As a high school student, I was curious (double entendre entirely intentional). I read to escape from my safe suburban bubble and for exposure to new ideas. When I found a concept that rocked my world and challenged my assumptions, I sought other curious souls to share my excitement with.
My focus was directed just beyond my current horizon. I wanted new people, new ideas, new geographies. With the impatience of Veruca Salt in Charlie and the Chocolate Factory, I wanted the whole world.
My hometown peers seemed provincial. To my elitist tastes, they were ignorant of global history and avoidant of exotic and beautiful cultures that were tantalizingly out of reach. My motivation to achieve academically was in part to flee the little taco stand of my youth in order to enter a mecca of cosmopolitan thinkers and doers.
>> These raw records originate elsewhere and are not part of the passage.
{"compound": "BaMg2Sb2", "space_group": "P-3m1", "system": "Ni substituting for Mg (Ni(Mg))", "method": "r²SCAN+rVV10 with HSE06 band edges", "ZPL for capture of a valence-band hole (initial charge state -1) [eV]": 0.81, "reorganisation energy λ for hole capture by a centre of charge -1 [eV]": 0.15, "PL peak position for radiative hole capture by the -1 charge state [eV]": 0.67, "luminescence band width at room temperature for capture of a hole by the defect with charge -1 [eV]": 0.20}
{"compound": "NaPrTe2", "space_group": "Fd-3m", "system": "Pr vacancy (V(Pr)), in the growth limit that most favours this defect", "method": "r²SCAN+rVV10 with HSE06 band edges", "remark": "further charges may be stable", "defect formation energy at mid-gap [eV]": 2.24}
{"compound": "lindbergite (MnC2O4·2H2O)", "system": "(2 0 -1) surface, outermost layer 2 H, subsurface O, from the bulk band edges", "method": "r²SCAN+U+rVV10", "ionization energy [eV]": 5.08}
{"compound": "Cd0.233Sr0.767CN2", "space_group": "R-3m", "system": "configurationally random alloy", "method": "DFT-r2SCAN", "ΔE_mix [meV atom⁻¹]": 10.7, "interaction parameter Ω [eV per shared site]": 0.240, "density [g/cm3]": 3.44, "departure of the cell volume from Vegard's law (positive if larger) [%]": -0.5}
{"compound": "Mg3SeS2", "space_group": "Immm", "system": "(0 1 0) surface, outermost layer Mg3SeS2, subsurface Mg3SeS2, from the bulk band edges", "method": "DFT-HSE06", "electron affinity (EA) [eV]": 2.38}
{"compound": "Ba3CaZn2", "space_group": "P4mm", "system": "(100) surface, ending in half a plane of Ba2Zn over BaCaZn", "method": "DFT-r2SCAN", "surface energy σ [J/m2]": 0.55}
{"compound": "beryllia (BeO)", "system": "vacancy-assisted diffusion of substitutional N on O sites, wurtzite, q = -1", "method": "CCSD(T) embedded in RPA+", "remark": "At the highest saddle the closed shell isn't the lowest electronic state; A doubles amplitude reaches 0.18, so one determinant may be a poor start; this method missed its lab check", "E_mig (within the (0 0 1) plane) [eV]": 5.42}
{"compound": "tetragonal double perovskite Sr2GaSbO6", "system": "Ga vacancy (V(Ga))", "method": "r²SCAN with HSE06 band edges", "zero-phonon energy for electron capture at a centre of charge -2 [eV]": 1.70, "Franck–Condon shift for electron capture at charge -2 [eV]": 1.34, "⟨ħω⟩ (e⁻ capture, initial q = -2) [meV]": 52, "Huang–Rhys factor (lower bound) for electron capture in the -2 charge state": 26.0, "classical electron capture barrier ΔEb (initial charge -2) [eV]": 0.02}
{"compound": "gallium(III) arsenide (GaAs)", "system": "Zn–vacancy defect pair (Zn(Ga)–V(Ga))", "method": "DFT-HSE06", "remark": "the host may rearrange around Zn_Ga–v_Ga(-1); Zn_Ga–v_Ga can rearrange into a lower defect", "defect magnetic moment μ in the q = -1 state [μ_B]": 1}
{"compound": "Al0.867Rh0.133P", "space_group": "F-43m", "system": "configurationally random alloy", "method": "DFT-r2SCAN", "⟨dNN(Al–P)⟩ [Å]": 2.37, "⟨dNN(Rh–P)⟩ [Å]": 2.28}
{"compound": "Mg2CdO3", "space_group": "P-3m1", "system": "O interstitial (O(i))", "method": "DFT-HSE06", "E(+/0) - E_VBM [eV]": 0.43, "E_CBM - E(+/0) [eV]": 3.22}
{"compound": "ZnIn2SeS3", "space_group": "P2/m", "method": "r²SCAN+rVV10", "layer thickness d (between outermost atomic centres) [Å]": 9.56, "layer-to-layer distance in the crystal [Å]": 12.55, "shortest interlayer contact distance d_min [Å]": 3.77}
{"compound": "ordered In0.5Al0.5N", "space_group": "Pmc2_1", "system": "Si substituting for Al (Si(Al)), reservoirs: phases into which the host would decompose", "method": "r²SCAN with HSE06 band edges", "remark": "further charges may be stable", "energy of formation for net charge +1 with the electron chemical potential at the VBM [eV]": -1.94, "energy of formation for net charge 0 with the electron chemical potential at the VBM [eV]": 0.54}
{"compound": "VO(S2O7)(SO4)", "space_group": "P-1", "system": "(0 1 0) surface, outermost layer O, subsurface 4 O, from the bulk band edges", "method": "r²SCAN+rVV10", "electron affinity (EA) [eV]": 8.63}
{"compound": "Ag2CdZn3Ga2S8", "space_group": "P1", "system": "Li substituting for Zn (Li(Zn)), 1a site, fractional coordinates 0.49, 0.83, 0.76, growth limit where the defect forms most readily", "method": "r²SCAN with HSE06 band edges", "energy of formation for net charge +1 with the electron chemical potential at the VBM [eV]": 1.26, "energy of formation for net charge 0 with the electron chemical potential at the VBM [eV]": 1.15, "energy of formation for net charge -1 with the electron chemical potential at the VBM [eV]": 1.28}
{"compound": "Sr3Al2As4", "space_group": "C2/c", "system": "Se substituting for As (Se(As)), site (0.16, 0.08, 0.57), multiplicity 8, Wyckoff letter f", "method": "DFT-HSE06", "E(+/0) - E_VBM [eV]": 1.74, "E_CBM - E(+/0) [eV]": 0.04}
{"compound": "clinopyroxene magnesium metagermanate", "space_group": "C2/c", "system": "antisite Mg on the Ge sublattice (Mg(Ge))", "method": "r²SCAN with HSE06 band edges", "ZPL for capture of a valence-band hole (initial charge state -2) [eV]": 2.67, "reorganisation energy λ for hole capture by a centre of charge -2 [eV]": 1.05, "mean phonon energy ħω for hole capture at q = -2 [meV]": 46, "lower-bound estimate of the Huang–Rhys parameter S for hole trapping in charge state -2": 22.8, "classical nonradiative hole-trapping barrier (defect charge -2 before capture) [eV]": 0.62, "PL peak position for radiative hole capture by the -2 charge state [eV]": 1.61}
{"compound": "BaAlNbO5", "space_group": "C2/c", "system": "La substituting for Ba (La(Ba))", "method": "r²SCAN with HSE06 band edges", "remark": "further charges may be stable; Its formation energy is below zero at every Fermi level, so either the crystal takes up this defect in bulk, or a competing phase that would limit it isn't listed", "number of unpaired spins in charge state +1": 0.00, "number of unpaired spins in charge state 0": 1}
{"compound": "VSbO4", "space_group": "I41md", "system": "(101) surface, ending in half a plane of O over SbO2, from the bulk band edges", "method": "DFT-HSE06", "ionization energy [eV]": 6.00}
{"compound": "m-hafnium dioxide", "system": "Ca–Mg defect pair (Ca(Hf)–Mg(Hf))", "method": "DFT-HSE06", "remark": "Ca_Hf–Mg_Hf(-4) may not be converged", "metastable E(3-/4-) - E_VBM [eV]": 1.94, "metastable E_CBM - E(3-/4-) [eV]": 3.75}
{"compound": "lithium hexatitanate (Li2Ti6O13)", "space_group": "C2/m", "system": "antisite Li on the Ti sublattice (Li(Ti)), most favourable growth environment for this defect, position 4i, (x, y, z) = (0.23, 0, 0.77)", "method": "r²SCAN with HSE06 band edges", "defect formation energy at mid-gap [eV]": 2.09}
{"compound": "ordered NiGe0.75Si0.25", "space_group": "Pm", "system": "(1 0 0) surface, outermost layer Ge, subsurface 2 Ni", "method": "DFT-r2SCAN", "electron work function [eV]": 4.82}
{"compound": "C10H8Cl4O6Pb", "space_group": "C2/c", "system": "H vacancy (V(H)), site (0.23, 0.42, 0.75), multiplicity 8, Wyckoff letter f", "method": "r²SCAN+rVV10 with HSE06 band edges", "E(+/0) - E_VBM [eV]": 2.58, "E_CBM - E(+/0) [eV]": 2.09, "E(0/-) - E_VBM [eV]": 3.52, "E_CBM - E(0/-) [eV]": 1.15}
{"compound": "Zr3Ge", "space_group": "P42/n", "system": "dilute B solute on Ge's site", "method": "DFT-r2SCAN", "remark": "with a chemical potential of -2.42 eV for the replaced atom", "heat of solution with respect to the pure elemental solute [eV]": -0.78}
{"compound": "beta-KBiSe2", "system": "(10-14) surface, outermost layer Se, subsurface KBi, from the bulk band edges", "method": "r²SCAN+rVV10", "electron affinity (EA) [eV]": 3.41}
{"compound": "3R-AgScO2", "system": "(01-12) surface, outermost layer O, subsurface AgSc", "method": "DFT-r2SCAN", "surface energy σ [J/m2]": 0.85}
{"compound": "MgHfRhIn", "space_group": "P4mm", "system": "(1 0 1) surface, outermost layer In, subsurface Hf", "method": "DFT-r2SCAN", "electron work function [eV]": 4.23}
{"compound": "PdSbSe", "space_group": "P213", "system": "(110) surface, ending in Se over Pd2SbSe", "method": "DFT-r2SCAN", "surface energy σ [J/m2]": 0.72}
{"compound": "Cu2ZnIn2S5", "space_group": "Cm", "system": "In vacancy, site 2a at 0.8 0 0.82, in the growth that favours it most", "method": "r²SCAN with HSE06 band edges", "remark": "further charges may be stable", "defect formation energy at mid-gap [eV]": 1.50}
{"compound": "Mg4ZrN4", "space_group": "P-1", "system": "Mg interstitial (Mg(i))", "method": "r²SCAN with HSE06 band edges", "remark": "further charges may be stable", "number of unpaired spins in charge state +2": 0.00, "number of unpaired spins in charge state +1": 1}
{"compound": "CoPt8", "space_group": "I4/mmm", "system": "(3 0 1) surface, outermost layer CoPt8, subsurface CoPt8", "method": "DFT-r2SCAN", "magnetic moment within the atomic spheres of the uppermost Co atoms [μ_B]": 2.38}
{"compound": "ordered W0.5Mo0.5S2", "space_group": "P-6m2", "system": "interstitial H (H(i)), in the growth limit that most favours this defect", "method": "r²SCAN+rVV10 with HSE06 band edges", "remark": "further charges may be stable", "defect formation energy at mid-gap [eV]": 2.06}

I was insufferable. Your honor, members of the jury: I plead adolescence.
College was exhilarating – I was surrounded by brilliance. My campus contemporaries included the founders of Google, Yahoo, Paypal and Excite. My frosh dorm would produce a top executive at Dreamworks and a Major League All Star. The lead actor in our frosh musical would drop out of school to become a lead actor on Broadway.
A handful of overachievers from high school joined me in college, but I kept them at a remove in order to get to know the movers and shakers. I found an abundance of strivers, thinkers and doers, and considered myself lucky to be at a nexus of ideas and opportunities. When you get what you’ve sought, it’s seldom what you’d expected.
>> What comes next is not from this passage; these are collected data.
Calculated properties

HfTa<sub>7</sub>WCu (#129) by r²SCAN -> bulk modulus 196 GPa
KPd2AlO6 (P-31m) by r2SCAN+rVV10 -> bulk modulus 68 GPa
Ba<sub>2</sub>Pd<sub>4</sub>Ag<sub>3</sub>In<sub>3</sub> (#65) by r²SCAN -> bulk modulus 75 GPa
Ti<sub>2</sub>OsIr<sub>5</sub>B (#129) by r²SCAN -> bulk modulus 313 GPa
ScTh<sub>2</sub>PS<sub>4</sub> (#55) by r²SCAN -> bulk modulus 81 GPa
BaP<sub>2</sub>N<sub>4</sub> (#216) by r²SCAN -> bulk modulus 194 GPa
BaZr(BO<sub>3</sub>)<sub>2</sub> (barium zirconium borate) (#148) by r2SCAN+rVV10 -> bulk modulus 102 GPa
LiBeN (#14) by PBE -> bulk modulus 101 GPa
Li3RuZn2 (P4/mmm) by r²SCAN -> bulk modulus 25 GPa
MnBeB (#63) by r²SCAN -> bulk modulus 227 GPa
Tl<sub>2</sub>InNbTe<sub>4</sub> (#121) by r2SCAN+rVV10 -> bulk modulus 22 GPa
TbH<sub>2</sub>Br (#166) by r2SCAN+rVV10 -> bulk modulus 41 GPa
Calculated properties

Hg$_{4}$Mg$_{2}$PuCe [R-3m] / DFT-r2SCAN / NN Mg–Hg separation: 3.10 Å / NN Pu–Hg separation: 3.11 Å / NN Ce–Hg separation: 3.17 Å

Those zealots who devoted themselves to great causes tended to be flawed or absent for their friends, as if giving everything to a cause meant having little left to give to the people in their life. Their particular movement – whether political, social or environmental – was all-consuming.
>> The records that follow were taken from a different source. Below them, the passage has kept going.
DFT results

Formula	Case	Theory	Remark	Result
hydroxylated m-HfO<sub>2</sub>(-111) surface (OH coverage: 2.3 nm⁻² terminal, 2.3 nm⁻² bridging)	band of the Hf-O stretch of OH bonded to Hf (mixed with the torsion of OH bonded to Hf; one mode per cell) at the reacting site before the step O-H* + SiMe2(NMe2)2 → O-SiMe2(NMe2)* + HNMe2, simulation cell of 1.3 nm²	DFT (PBEsol)	-	avg. bond length (stretching bonds) 2.049 Å
hydroxyl-terminated α-Al<sub>2</sub>O<sub>3</sub>(0001) (15.3 μ-OH/nm²)	band of the Al-O stretch of OH bonded to two Al (mixed with the bend of OH bonded to two Al; motion of the slab's own bonds; 5 modes per cell) at the reacting site before the step O-H* + O-HfCl3* → (O)2HfCl2* + HCl (earlier: HfCl4 binds at O-H and loses Cl as HCl), simulation cell of 1.4 nm²	DFT (PBEsol)	-	avg. bond length (stretching bonds) 1.813 Å
OH-terminated amorphous SiO<sub>2</sub> (4.1 OH nm⁻²)	band of the symmetric C-H stretch of CH3 bonded to N (2 modes per cell) at the reacting site after the step O-H* + SiMe3(NMe2) → O-SiMe2(NMe2)* + CH4, simulation cell of 1.5 nm²	r²SCAN+rVV10	one small patch, and a learned potential made the glass; the product may have lower forms	avg. bond length (stretching bonds) 1.097 Å
bare AlN(10-10)	band of the antisymmetric Al-N stretch of N bonded to three Al and Si (mixed with the skeletal bend at Al bonded to four N; one mode per cell) at the reacting site after the step SiMe3(NMe2) → SiMe3* + NMe2*, simulation cell of 0.9 nm²	rev-vdW-DF2	the product may have lower forms	avg. bond length (stretching bonds) 1.935 Å
H-passivated Si(100)-2×1 surface made up of H–Si–Si–H dimers	band of the Si-Si stretch of Si bonded to three C and Si (mixed with the motion of the slab's own bonds; one mode per cell) at the reacting site after the step Si-H* + SiMe3(NMe2) → Si-SiMe3* + HNMe2, simulation cell of 1.2 nm²	rev-vdW-DF2	the product may have lower forms	avg. bond length (stretching bonds) 2.384 Å
otherwise H-covered Ge(110)	band of the Ge-Si stretch of SiH bonded to two Cl and Ge (one mode per cell) at the reacting site after the step SiH2Cl2(g) → SiHCl2* + H* (at two bonded surface atoms (bare Ge and bare Ge)), 1.4 nm² cell	rev-vdW-DF2	the product may have lower forms	avg. bond length (stretching bonds) 2.418 Å
4H-SiC(0001) passivated with one OH group per surface silicon	band of the Si-C stretch of CH3 bonded to Si (mixed with the rock of CH3 bonded to Si; 2 modes per cell) at the reacting site after the step O-H* + SiMe3(NMe2) → O-SiMe3* + HNMe2, simulation cell of 1.0 nm²	r²SCAN+rVV10	an idealized termination; the product may have lower forms	avg. bond length (stretching bonds) 1.865 Å; Cartesian force constant of the bonded pair projected onto the bond axis 14.9 eV/Å²; share of the assigned vibration in the band 46 %
β-Si3N4(0001) with 6.0 NH2 and 6.0 NH per nm²	band of the Hf-O stretch of O bonded to C and Hf (mixed with the torsion of NH2 bonded to Si; one mode per cell) at the reacting site after the step N-H* + Hf(MeCp)2Me(OMe) → N-Hf(MeCp)2(OMe)* + CH4, 1.5 nm² cell	r²SCAN+rVV10	the product may have lower forms	avg. bond length (stretching bonds) 1.960 Å; Cartesian force constant of the bonded pair projected onto the bond axis 16.9 eV/Å²
clean Si0.25Ge0.75(001)-2×1	band of the symmetric Si-H stretch of SiH2 bonded to two Si (one mode per cell) at the reacting site after the step Si2H6(g) → Si2H5* + H* (at the two atoms of one dimer (bare Si and bare Si)), 2.5 nm² cell	DFT (PBEsol)	the product may have lower forms	avg. bond length (stretching bonds) 1.505 Å
clean Ru(0001) surface	band of the symmetric Ru-F stretch of F bonded to three Ru (one mode per cell) at the reacting site before the step F* + H* → HF (earlier: HF dissociates at a bond to H), simulation cell of 1.0 nm²	r²SCAN+rVV10	-	avg. bond length (stretching bonds) 2.251 Å; Cartesian force constant of the bonded pair projected onto the bond axis 2.1 eV/Å²
clean Si0.5Ge0.5(001)-2×1	band of the Si-H stretch of SiH bonded to Ge and two Si (one mode per cell) at the reacting site after the step AsH3(g) → AsH2* + H* (at the two atoms of one dimer (bare Si and bare Si)), simulation cell of 2.5 nm²	r²SCAN+rVV10	the product may have lower forms	avg. bond length (stretching bonds) 1.491 Å; Cartesian force constant of the bonded pair projected onto the bond axis 16.2 eV/Å²
diamond (111) slab with every top-layer C capped by a single H	band of the symmetric Mo-O stretch of O bonded to Mo (one mode per cell) at the reacting site after the step C-H* + MoO2Cl2 → C-MoO2Cl* + HCl, simulation cell of 0.9 nm²	DFT (PBEsol)	the product may have lower forms	avg. bond length (stretching bonds) 1.687 Å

The creatives whose company I enjoyed were delightful at a party but unreliable as people. The friendships I cultivated among them tended to be one-sided. A few were narcissists. More often, the creatively gifted were organizationally retarded. I came to be disappointed by unreliable romantics.
There were even a few driven visionaries. They pursued their ideals relentlessly, but they consistently prioritized their dreams above their friendships. Sometimes they seemed a bit mercenary, at other times just absent-minded. You existed only insofar as you could help to advance their agenda.
I’ve accumulated a strange collection of photos over the decades of my education. Human rights leaders. Congressional representatives. Academic and business and public health superstars. Filmmakers. I haven’t dialed most of their numbers in years.
College was a time to reassess what I valued in friendships, and I raised the bar considerably. I valued dependability, presence, insight, and a strong moral compass.
After all my snobbery, I left college with a small core of friendships: most were friends from high school. They are still the folks I call in my time of need.